A detail of THEY DIED FOR YOU: VOTE, 2024 paitning by Lisa Jones Gentry

A detail of Lisa Jones Gentry’s “They Died for You: Vote 2024.”

Photos by Stephanie Mitchell/Harvard Staff Photographer

Arts & Culture

Putting a face on the importance of voting

4 min read

‘Vote!’ exhibition honors those who fought for civil rights

While researching voter suppression and the Civil Rights Movement, artist Lisa Jones Gentry came across a story published by the Southern Poverty Law Institute. The news post highlighted 40 people who were murdered between 1954 and 1968, among them activists, victims of vigilantes, and ordinary citizens. The names inspired Gentry to create a piece of mixed media artwork to honor those lives.

“They Died for You: Vote 2024” features the faces of these men, women, and children concealed among brightly colored geometric shapes.
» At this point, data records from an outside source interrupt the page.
18. amorphous SiOCN with 11% H (modelled as Si40O40N18C10H14), reaction Si-O + HF → Si-F + H-O of one molecule with one Si-O bond, at one 1.62 Å bond picked as typical, with the attacked Si bonded to 3 O and 1 N, and the leaving O to 2 Si at an angle of 120° to the bond: PBE0-D3(BJ) on r2SCAN+rVV10 geometries (remark: the glass is a bond-switching model; the attacked bond doesn't fully break) theoretical Γ–Γ gap of the periodic cell in the product configuration 6.67 eV
19. organosilicate glass (SiCOH) with one methyl group to three Si (modelled as Si30C10O55H30), reaction Si-CH3 + HCl → Si-Cl + CH4 of one molecule with one Si-CH3 bond, at one 1.84 Å bond picked for a low transition state, with the attacked Si bonded to 3 O and 1 C, and the leaving C to 3 H and 1 Si at angles of 110°, 111° and 112° to the bond: PBE0-D3(BJ) on r2SCAN+rVV10 geometries (remark: the glass is a bond-switching model) theoretical Γ-point band gap of the cell before the molecule is introduced 8.08 eV, theoretical zone-center band gap of the supercell with the intact molecule next to the reaction site 7.97 eV, theoretical gamma-point energy gap of the simulation cell at the TS geometry 6.75 eV, theoretical Γ–Γ gap of the periodic cell in the product configuration 8.08 eV
20. amorphous Si3N4, reaction Si-N + H2S → Si-SH + H-N of one molecule with one Si-N bond, at one 1.78 Å bond picked for a low transition state, with the attacked Si bonded to 4 N, and the leaving N to 3 Si at angles of 108° and 112° to the bond: PBE0-D3(BJ) on r2SCAN+rVV10 geometries (remark: a learned potential made the glass) theoretical Γ-point band gap of the cell before the molecule is introduced 4.89 eV
21. Si28B24N54C8H10 model of amorphous SiBCN with 8 at.% hydrogen, reaction B-N + H2O → B-OH + H-N of one molecule with one B-N bond, for a typical B–N bond of 1.51 Å, with 2 N and 1 C neighbors on the attacked B and 1 B and 2 Si on the leaving N, whose other bonds make angles of 124° and 140° with this bond: r2SCAN+rVV10 (remark: the glass is a bond-switching model; this glass's gap and easiest reactions may be those of defects) theoretical Γ-point band gap of the cell before the molecule is introduced 2.25 eV, theoretical zone-center band gap of the supercell with the intact molecule next to the reaction site 2.25 eV, theoretical gamma-point energy gap of the simulation cell at the TS geometry 2.25 eV, theoretical Γ–Γ gap of the periodic cell in the product configuration 2.25 eV
22. a-Si:H with 10 at.% H (H12Si108 model), reaction Si-Si + NH3 → Si-NH2 + H-Si of one molecule with one Si-Si bond, for a typical Si–Si bond of 2.37 Å, with 4 Si neighbors on the attacked atom and 4 on the leaving atom, whose other bonds make angles of 90°, 96° and 116° with this bond: PBE0-D3(BJ) on r2SCAN+rVV10 geometries (remark: a learned potential made the glass; the highest of 2 saddles) theoretical gamma-point energy gap of the simulation cell at the TS geometry 1.64 eV
23. SrTiO3 with an amorphous structure, reaction Sr-O + H2O → Sr-OH + H-O of one molecule with one Sr-O bond, one reaction site selected for a low transition state, bond length 2.76 Å, 7 O on the attacked Sr, 2 Ti and 2 Sr on the leaving O, angles to that bond at O of 93°, 95° and 135°: PBE0-D3(BJ) on r2SCAN+rVV10 geometries (remark: a learned potential made the glass) theoretical Γ-point band gap of the cell before the molecule is introduced 5.50 eV, theoretical zone-center band gap of the supercell with the intact molecule next to the reaction site 5.47 eV
24. MgSiO3 with an amorphous structure, reaction Si-O + HF → Si-F + H-O of one molecule with one Si-O bond, reaction at Si in 4-fold O coordination, cleaving a representative 1.7 Å bond to O that is linked to 2 Si and 1 Mg at 110° and 111° to the cleaved bond: PBE0-D3(BJ) on r2SCAN+rVV10 geometries (remark: a learned potential made the glass) theoretical Γ-point band gap of the cell before the molecule is introduced 6.18 eV, theoretical zone-center band gap of the supercell with the intact molecule next to the reaction site 6.22 eV, theoretical gamma-point energy gap of the simulation cell at the TS geometry 6.22 eV
25. organosilicate glass (SiCOH) with two methyl groups to three Si (modelled as Si27C18O45H54), reaction Si-CH3 + HCl → Si-Cl + CH4 of one molecule with one Si-CH3 bond, at one 1.84 Å bond picked as typical, with the attacked Si bonded to 3 O and 1 C, and the leaving C to 3 H and 1 Si at angles of 111°, 111° and 111° to the bond: PBE0-D3(BJ) on r2SCAN+rVV10 geometries (remark: the glass is a bond-switching model) theoretical Γ-point band gap of the cell before the molecule is introduced 7.88 eV, theoretical zone-center band gap of the supercell with the intact molecule next to the reaction site 7.94 eV, theoretical gamma-point energy gap of the simulation cell at the TS geometry 6.79 eV, theoretical Γ–Γ gap of the periodic cell in the product configuration 7.93 eV
26. HfAl2O5 with an amorphous structure, reaction Al-O + NH3 → Al-NH2 + H-O of one molecule with one Al-O bond, a single typical 1.85 Å bond between the attacked Al (bound to 5 O) and the leaving O (bound to 3 Al, angles to the bond 100° and 131°): PBE0-D3(BJ) on r2SCAN+rVV10 geometries (remark: a learned potential made the glass) theoretical Γ-point band gap of the cell before the molecule is introduced 6.58 eV, theoretical zone-center band gap of the supercell with the intact molecule next to the reaction site 6.62 eV, theoretical gamma-point energy gap of the simulation cell at the TS geometry 6.04 eV, theoretical Γ–Γ gap of the periodic cell in the product configuration 6.47 eV
27. standard-density a-SiO2 network prepared by the bond-switch technique, reaction Si-O + NH3 → Si-NH2 + H-O of one molecule with one Si-O bond, for one 1.63 Å Si–O bond chosen for its low-energy transition state, attacked Si coordinated by 4 O, leaving O by 2 Si, Si–O–Si angle 133°: PBE0-D3(BJ) on r2SCAN+rVV10 geometries (remark: the glass is a bond-switching model) theoretical Γ-point band gap of the cell before the molecule is introduced 8.31 eV, theoretical zone-center band gap of the supercell with the intact molecule next to the reaction site 7.87 eV, theoretical gamma-point energy gap of the simulation cell at the TS geometry 7.17 eV, theoretical Γ–Γ gap of the periodic cell in the product configuration 7.01 eV
28. Y2Si2O7 with an amorphous structure, reaction Y-O + HF → Y-F + H-O of one molecule with one Y-O bond, at one representative 2.22 Å Y–O bond, attacked Y coordinated by 7 O, leaving O by 1 Si and 2 Y at 100° and 131° to that bond: PBE0-D3(BJ) on r2SCAN+rVV10 geometries (remark: a learned potential made the glass) theoretical Γ-point band gap of the cell before the molecule is introduced 6.71 eV
29. hydrogenated amorphous silicon carbide (a-SiC:H, 42 at.% H, Si40C44H60 cell), reaction Si-CH3 + HCl → Si-Cl + CH4 of one molecule with one Si-CH3 bond, at one 1.88 Å bond picked for a low transition state and as typical, with the attacked Si bonded to 4 C, and the leaving C to 3 H and 1 Si at angles of 106°, 108° and 120° to the bond: PBE0-D3(BJ) on r2SCAN+rVV10 geometries (remark: the glass is a bond-switching model) theoretical Γ-point band gap of the cell before the molecule is introduced 4.47 eV, theoretical zone-center band gap of the supercell with the intact molecule next to the reaction site 4.46 eV, theoretical Γ–Γ gap of the periodic cell in the product configuration 4.43 eV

The piece, and another Gentry created in 2020, sit in a new exhibition titled “Vote!” highlighting African American voting history at the Neil L. and Angelica Zander Rudenstine Gallery in the Hutchins Center for African & African American Research.

“They were really just ordinary people whose lives had been cut short because they were trying to make sure that this country was free for everyone,” said Gentry, a graduate of Harvard College and Harvard Law School.

“Vote!” showcases key figures who historically defined civic participation as their community struggled for equal voting rights. Works by Gentry, Haili Francis, A.L.M. ’18, Titus Kaphar, and others are on display along with selections from the Hutchins Center’s permanent collection, including Jules R. Arthur, Ray A. Frieden ’65, Charles W. White, and Rico Gatson. 

Curator Dell Marie Hamilton, acting director of the Cooper Gallery for African & African American Art at the Hutchins Center, said she is intrigued by undecided voters and said she hopes the exhibition can show them the long road Black Americans have traveled to gain and protect their right to vote.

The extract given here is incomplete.